# Passage shown
------------------------------------

3

Playing around with code examples from K&R in Codeblocks on Windows 10 (Danish language). The following example works as expected:

#include <stdio.h>

int main() {
    char c = 'a';
    putchar(c);
}

However, the following prints a series of boxes with question marks, the same number as the number of characters I type:

#include <stdio.h>

int main() {
    char c;

    while (c = getchar() != '\n') {
        putchar(c);
    }
}

So it looks like an encoding issue. When run, a command prompt opens with "C:\Users\username\Desktop\filename.exe" in the header, and my username contains the Danish character "å" which is replaced by a "Õ". The command prompt uses the CP 850 character set.

(By the way, I'm not checking if the character equals EOF, since that produces odd results. Pressing enter prints the expected number of boxes, plus one for \n, but it doesn't end the program.)

Danny
  • 225
  • 1
  • 7
  • 2
    The [`getchar`](https://en.cppreference.com/w/c/io/getchar) returns an ***`int`***. This is important if you ever what to check for `EOF` (which you really should do even for input from `stdin`). – Some programmer dude Feb 05 '19 at 08:33
  • I don't know why your output is strange, but `EOF` is of type `int`, and `getchar` returns `int` not `char`. Stupid function name? Very much so. Which is why bothering with all the old stdio.h crap in K&R is mostly a waste of time. Nobody writes console programs since 20 years back. – Lundin Feb 05 '19 at 08:33
  • And what is the ouput of ypur program if the input is `ABC`? – Jabberwocky Feb 05 '19 at 08:47

4 Answers4

8

You are seeing a problem of operator precedence here. As you can see on this chart, = has a lower precedence than !=.

This means that getchar() != '\n' is evaluated first.

To the compiler your code looks like this:

#include <stdio.h>

int main() {
    char c;

    while (c = (getchar() != '\n')) { 
        putchar(c);
    }
}

Since 'c' is getting an incorrect value (the true/false evaluation of the expression), the output is incorrect, and the program gives the behavior you are seeing, however

#include <stdio.h>

int main() {
    char c;

    while ((c = getchar()) != '\n') { //<----notice brackets around c=getchar 
        putchar(c);
    }
}

gives the output you are expecting. This illustrates the fact that you should always put brackets around such expressions to be safe.

------------------------------------

# Work to complete
According to the forum thread on getchar and putchar, which character set does the command prompt use?

------------------------------------

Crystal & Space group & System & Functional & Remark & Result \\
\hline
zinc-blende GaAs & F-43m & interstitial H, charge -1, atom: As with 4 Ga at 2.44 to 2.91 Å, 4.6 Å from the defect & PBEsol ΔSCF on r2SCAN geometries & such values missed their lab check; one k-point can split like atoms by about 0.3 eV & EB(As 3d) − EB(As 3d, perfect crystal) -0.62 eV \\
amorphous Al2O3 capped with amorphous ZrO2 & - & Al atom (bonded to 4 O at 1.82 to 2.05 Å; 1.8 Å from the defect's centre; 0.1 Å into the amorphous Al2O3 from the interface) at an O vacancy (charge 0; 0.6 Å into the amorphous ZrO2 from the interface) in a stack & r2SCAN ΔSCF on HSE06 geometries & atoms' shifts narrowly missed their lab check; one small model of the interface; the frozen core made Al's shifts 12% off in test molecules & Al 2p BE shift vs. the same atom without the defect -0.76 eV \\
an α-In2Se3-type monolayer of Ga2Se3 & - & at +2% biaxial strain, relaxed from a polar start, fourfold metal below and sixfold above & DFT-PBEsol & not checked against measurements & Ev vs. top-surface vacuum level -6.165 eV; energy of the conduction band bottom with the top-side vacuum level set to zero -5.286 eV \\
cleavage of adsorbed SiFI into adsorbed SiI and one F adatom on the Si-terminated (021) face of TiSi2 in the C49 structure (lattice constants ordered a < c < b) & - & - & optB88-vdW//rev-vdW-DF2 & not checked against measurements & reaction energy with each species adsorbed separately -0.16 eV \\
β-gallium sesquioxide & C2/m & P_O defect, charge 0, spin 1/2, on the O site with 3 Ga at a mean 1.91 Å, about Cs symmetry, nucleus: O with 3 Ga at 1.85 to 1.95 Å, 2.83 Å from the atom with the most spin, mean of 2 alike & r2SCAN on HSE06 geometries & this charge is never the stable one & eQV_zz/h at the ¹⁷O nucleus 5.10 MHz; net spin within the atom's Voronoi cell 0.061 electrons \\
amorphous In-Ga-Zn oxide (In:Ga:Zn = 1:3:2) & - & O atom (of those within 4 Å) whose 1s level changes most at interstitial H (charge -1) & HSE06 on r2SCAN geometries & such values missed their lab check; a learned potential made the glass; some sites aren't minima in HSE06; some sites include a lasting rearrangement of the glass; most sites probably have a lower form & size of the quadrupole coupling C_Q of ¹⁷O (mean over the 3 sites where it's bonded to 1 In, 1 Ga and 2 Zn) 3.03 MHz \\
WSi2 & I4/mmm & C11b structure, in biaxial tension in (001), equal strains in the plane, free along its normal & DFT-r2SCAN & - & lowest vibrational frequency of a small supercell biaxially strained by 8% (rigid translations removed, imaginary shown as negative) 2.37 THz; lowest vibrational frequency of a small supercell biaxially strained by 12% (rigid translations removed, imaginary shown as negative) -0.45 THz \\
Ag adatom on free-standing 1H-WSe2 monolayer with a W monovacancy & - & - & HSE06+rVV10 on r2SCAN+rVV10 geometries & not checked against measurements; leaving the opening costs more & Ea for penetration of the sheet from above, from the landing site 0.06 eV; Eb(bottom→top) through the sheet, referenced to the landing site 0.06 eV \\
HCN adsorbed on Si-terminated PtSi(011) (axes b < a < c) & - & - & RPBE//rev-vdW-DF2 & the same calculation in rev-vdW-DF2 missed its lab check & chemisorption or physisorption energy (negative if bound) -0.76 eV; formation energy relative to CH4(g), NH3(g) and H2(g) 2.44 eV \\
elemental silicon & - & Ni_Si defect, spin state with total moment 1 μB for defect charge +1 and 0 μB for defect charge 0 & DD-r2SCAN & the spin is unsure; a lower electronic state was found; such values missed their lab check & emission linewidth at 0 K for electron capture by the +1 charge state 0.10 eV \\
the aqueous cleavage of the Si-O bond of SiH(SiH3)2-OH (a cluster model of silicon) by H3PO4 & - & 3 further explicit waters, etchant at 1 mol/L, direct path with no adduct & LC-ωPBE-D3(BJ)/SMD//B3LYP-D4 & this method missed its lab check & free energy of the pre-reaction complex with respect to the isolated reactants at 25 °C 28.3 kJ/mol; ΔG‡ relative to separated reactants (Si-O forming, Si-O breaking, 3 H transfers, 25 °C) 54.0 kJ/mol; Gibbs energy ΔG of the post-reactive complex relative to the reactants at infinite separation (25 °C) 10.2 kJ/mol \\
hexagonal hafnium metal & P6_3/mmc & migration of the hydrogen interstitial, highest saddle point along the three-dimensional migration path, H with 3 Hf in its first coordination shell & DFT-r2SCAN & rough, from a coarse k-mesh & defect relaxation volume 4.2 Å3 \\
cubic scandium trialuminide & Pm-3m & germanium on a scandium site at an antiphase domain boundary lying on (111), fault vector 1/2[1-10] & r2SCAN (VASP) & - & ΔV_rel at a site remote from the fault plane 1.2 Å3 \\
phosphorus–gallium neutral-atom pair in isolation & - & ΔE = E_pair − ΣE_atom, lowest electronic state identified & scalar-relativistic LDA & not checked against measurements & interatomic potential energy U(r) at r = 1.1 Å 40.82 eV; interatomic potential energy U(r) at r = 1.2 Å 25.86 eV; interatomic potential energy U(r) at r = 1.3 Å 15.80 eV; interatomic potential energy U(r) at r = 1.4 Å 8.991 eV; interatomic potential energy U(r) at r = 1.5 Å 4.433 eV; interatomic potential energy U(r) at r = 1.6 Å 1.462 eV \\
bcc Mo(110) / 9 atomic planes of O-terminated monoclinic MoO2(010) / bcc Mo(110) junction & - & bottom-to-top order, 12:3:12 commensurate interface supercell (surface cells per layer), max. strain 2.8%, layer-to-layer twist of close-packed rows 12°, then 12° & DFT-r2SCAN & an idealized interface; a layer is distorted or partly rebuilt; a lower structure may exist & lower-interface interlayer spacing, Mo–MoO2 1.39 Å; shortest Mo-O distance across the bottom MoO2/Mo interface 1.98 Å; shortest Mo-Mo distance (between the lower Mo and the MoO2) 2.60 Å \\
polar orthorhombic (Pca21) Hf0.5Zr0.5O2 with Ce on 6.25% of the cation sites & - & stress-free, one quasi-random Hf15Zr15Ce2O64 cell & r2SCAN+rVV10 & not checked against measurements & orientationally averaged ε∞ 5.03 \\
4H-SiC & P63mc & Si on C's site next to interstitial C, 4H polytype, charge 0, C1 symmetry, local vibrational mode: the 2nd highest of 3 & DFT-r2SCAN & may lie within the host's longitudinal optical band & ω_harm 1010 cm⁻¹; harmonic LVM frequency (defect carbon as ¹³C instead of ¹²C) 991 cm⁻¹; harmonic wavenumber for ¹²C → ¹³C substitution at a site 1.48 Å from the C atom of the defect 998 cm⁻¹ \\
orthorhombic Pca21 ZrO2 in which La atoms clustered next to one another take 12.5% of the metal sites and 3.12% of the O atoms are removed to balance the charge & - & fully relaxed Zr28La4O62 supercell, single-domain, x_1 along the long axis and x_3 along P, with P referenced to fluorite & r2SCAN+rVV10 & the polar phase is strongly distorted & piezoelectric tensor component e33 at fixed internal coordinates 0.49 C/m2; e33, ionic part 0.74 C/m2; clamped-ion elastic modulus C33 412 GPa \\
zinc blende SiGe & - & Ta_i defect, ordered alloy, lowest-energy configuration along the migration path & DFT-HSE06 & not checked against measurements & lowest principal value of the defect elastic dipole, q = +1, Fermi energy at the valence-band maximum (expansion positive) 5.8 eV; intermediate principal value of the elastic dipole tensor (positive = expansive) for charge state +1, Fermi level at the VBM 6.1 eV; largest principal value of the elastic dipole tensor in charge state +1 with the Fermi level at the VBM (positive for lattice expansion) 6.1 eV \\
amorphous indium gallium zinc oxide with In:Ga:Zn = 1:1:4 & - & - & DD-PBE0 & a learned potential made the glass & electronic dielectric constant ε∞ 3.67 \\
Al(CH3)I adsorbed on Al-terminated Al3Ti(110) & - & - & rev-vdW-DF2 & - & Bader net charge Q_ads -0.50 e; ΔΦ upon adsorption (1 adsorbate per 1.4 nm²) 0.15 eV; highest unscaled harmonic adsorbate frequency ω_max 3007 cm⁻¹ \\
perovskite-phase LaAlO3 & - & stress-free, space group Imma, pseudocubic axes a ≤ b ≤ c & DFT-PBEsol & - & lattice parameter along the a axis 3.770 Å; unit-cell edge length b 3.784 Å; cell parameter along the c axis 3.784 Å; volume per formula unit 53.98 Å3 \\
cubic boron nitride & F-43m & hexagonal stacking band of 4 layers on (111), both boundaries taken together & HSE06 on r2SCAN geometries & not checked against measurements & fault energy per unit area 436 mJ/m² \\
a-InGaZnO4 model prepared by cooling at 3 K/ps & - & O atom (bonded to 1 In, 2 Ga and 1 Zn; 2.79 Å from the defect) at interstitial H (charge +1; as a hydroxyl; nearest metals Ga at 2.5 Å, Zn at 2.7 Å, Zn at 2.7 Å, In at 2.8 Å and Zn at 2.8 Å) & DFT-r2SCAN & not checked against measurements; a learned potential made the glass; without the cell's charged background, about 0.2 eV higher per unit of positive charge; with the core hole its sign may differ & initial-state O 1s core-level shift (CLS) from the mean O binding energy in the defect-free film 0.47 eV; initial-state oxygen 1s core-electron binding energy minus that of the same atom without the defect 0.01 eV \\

------------------------------------

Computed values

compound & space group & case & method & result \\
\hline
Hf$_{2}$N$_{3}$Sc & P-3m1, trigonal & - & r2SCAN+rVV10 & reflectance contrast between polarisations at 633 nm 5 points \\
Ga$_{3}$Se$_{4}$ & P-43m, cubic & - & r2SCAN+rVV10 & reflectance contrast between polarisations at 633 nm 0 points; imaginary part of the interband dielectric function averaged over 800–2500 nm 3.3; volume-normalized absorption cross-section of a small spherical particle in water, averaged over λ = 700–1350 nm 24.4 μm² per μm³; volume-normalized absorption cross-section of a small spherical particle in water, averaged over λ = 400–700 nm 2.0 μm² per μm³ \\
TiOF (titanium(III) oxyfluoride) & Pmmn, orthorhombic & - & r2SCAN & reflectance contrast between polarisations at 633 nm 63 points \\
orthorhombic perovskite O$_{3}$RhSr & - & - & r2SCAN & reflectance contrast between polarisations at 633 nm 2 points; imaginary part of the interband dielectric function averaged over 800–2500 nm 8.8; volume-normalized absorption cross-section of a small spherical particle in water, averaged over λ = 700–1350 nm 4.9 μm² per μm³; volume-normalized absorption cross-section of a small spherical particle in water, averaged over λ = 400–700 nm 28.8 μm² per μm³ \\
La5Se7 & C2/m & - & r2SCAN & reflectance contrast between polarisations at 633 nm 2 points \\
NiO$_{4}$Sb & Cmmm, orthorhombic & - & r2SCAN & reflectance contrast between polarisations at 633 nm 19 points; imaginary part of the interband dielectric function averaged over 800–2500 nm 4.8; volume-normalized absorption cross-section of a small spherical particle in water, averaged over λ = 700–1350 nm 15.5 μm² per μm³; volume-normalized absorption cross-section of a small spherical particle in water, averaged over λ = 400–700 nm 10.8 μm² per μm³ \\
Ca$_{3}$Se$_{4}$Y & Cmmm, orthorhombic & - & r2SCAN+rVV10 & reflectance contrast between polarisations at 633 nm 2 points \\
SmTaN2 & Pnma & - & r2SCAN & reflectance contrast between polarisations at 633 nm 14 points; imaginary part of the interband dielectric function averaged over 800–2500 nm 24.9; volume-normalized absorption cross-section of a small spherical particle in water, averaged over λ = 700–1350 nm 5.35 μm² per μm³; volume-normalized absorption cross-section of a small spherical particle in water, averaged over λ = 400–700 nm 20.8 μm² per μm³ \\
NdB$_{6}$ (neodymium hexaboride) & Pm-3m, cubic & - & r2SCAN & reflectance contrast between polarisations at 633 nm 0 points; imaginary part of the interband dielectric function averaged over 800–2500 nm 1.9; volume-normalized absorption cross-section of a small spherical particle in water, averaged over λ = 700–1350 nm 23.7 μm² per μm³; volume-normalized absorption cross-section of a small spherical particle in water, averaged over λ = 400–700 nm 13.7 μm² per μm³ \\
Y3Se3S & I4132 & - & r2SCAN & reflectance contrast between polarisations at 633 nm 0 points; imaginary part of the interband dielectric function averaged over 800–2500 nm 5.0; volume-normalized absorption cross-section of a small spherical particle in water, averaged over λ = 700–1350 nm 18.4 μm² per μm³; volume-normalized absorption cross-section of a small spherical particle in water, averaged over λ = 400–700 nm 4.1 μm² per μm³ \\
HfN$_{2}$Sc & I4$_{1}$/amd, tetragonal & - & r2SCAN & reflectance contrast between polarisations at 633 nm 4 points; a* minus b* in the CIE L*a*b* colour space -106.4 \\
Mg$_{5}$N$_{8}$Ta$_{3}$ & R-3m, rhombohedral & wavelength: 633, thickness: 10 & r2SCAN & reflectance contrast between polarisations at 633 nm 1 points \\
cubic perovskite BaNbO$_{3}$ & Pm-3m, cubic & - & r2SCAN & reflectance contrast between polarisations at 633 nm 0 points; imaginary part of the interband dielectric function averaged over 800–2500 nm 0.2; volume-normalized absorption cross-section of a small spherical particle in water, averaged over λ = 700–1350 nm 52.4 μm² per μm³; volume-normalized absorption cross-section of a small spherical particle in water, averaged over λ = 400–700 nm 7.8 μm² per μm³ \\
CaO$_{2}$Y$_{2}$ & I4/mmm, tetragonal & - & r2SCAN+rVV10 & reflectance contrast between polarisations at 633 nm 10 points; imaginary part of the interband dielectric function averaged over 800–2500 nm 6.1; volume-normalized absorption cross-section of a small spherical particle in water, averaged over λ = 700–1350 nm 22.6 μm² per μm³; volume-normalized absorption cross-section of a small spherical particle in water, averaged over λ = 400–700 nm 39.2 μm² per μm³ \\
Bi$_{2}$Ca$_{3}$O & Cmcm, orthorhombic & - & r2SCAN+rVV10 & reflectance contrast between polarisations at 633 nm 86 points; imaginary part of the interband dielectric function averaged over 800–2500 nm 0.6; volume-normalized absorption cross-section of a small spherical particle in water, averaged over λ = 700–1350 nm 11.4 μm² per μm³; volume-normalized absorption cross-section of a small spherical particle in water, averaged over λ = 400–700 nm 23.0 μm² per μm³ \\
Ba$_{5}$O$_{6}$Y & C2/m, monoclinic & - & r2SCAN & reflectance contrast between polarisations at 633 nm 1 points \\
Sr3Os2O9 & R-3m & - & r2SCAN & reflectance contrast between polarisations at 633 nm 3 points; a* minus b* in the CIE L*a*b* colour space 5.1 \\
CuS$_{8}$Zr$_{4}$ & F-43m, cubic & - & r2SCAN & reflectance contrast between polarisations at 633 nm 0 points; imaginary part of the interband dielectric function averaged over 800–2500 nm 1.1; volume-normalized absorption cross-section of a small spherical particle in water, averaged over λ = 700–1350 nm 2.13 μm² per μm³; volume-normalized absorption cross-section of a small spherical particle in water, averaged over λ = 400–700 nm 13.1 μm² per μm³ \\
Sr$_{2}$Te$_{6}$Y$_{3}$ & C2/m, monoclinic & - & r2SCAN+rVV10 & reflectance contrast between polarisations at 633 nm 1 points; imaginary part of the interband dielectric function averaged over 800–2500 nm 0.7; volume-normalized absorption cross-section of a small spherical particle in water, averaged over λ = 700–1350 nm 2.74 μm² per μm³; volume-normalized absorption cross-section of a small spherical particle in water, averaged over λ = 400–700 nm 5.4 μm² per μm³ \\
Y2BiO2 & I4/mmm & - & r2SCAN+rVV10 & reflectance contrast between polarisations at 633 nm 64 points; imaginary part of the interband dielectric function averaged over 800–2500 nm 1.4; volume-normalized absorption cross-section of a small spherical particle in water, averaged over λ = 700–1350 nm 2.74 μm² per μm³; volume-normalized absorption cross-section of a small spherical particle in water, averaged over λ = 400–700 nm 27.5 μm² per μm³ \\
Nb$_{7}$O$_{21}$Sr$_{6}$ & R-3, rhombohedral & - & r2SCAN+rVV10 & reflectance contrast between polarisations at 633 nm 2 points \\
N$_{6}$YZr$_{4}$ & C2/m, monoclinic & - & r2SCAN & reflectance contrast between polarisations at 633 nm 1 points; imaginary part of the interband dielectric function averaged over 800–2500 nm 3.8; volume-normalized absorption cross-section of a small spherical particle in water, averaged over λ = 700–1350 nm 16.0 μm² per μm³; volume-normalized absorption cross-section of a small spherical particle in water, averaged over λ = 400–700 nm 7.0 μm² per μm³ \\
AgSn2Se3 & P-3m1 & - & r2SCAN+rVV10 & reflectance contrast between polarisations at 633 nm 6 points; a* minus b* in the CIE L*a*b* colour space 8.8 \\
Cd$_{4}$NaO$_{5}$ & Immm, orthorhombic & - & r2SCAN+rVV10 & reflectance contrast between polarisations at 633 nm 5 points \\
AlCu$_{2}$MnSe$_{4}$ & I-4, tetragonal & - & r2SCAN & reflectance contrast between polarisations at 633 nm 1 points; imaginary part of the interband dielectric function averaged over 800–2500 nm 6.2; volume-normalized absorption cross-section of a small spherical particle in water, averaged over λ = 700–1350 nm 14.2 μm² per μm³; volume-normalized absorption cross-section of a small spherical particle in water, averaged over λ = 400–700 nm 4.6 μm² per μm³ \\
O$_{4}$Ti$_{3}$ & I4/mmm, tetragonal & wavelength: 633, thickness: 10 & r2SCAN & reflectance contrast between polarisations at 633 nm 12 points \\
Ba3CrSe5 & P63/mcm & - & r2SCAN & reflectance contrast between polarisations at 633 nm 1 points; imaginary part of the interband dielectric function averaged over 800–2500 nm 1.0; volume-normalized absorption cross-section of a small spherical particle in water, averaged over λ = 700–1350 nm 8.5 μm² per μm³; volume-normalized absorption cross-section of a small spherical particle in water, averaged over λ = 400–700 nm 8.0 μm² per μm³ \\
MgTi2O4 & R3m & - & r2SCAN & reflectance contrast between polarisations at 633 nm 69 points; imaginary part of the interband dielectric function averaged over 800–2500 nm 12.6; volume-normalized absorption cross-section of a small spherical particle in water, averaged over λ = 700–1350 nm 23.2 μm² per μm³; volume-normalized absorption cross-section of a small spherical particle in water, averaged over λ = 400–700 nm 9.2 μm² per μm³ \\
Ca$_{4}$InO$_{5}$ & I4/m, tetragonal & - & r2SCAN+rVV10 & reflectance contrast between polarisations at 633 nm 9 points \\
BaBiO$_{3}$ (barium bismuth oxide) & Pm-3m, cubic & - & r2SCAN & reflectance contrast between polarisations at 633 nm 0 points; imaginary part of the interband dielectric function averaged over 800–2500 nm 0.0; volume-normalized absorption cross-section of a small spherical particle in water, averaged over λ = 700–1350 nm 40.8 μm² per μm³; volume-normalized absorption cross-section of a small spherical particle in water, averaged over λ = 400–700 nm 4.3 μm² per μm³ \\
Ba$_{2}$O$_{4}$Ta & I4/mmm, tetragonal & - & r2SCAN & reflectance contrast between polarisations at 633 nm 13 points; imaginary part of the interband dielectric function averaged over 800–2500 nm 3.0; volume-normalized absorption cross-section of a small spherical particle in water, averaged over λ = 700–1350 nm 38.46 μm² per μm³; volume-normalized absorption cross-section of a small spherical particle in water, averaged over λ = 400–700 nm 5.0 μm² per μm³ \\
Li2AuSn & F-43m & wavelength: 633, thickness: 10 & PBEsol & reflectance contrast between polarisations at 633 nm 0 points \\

------------------------------------

# Answer to this problem
The CP 850 character set.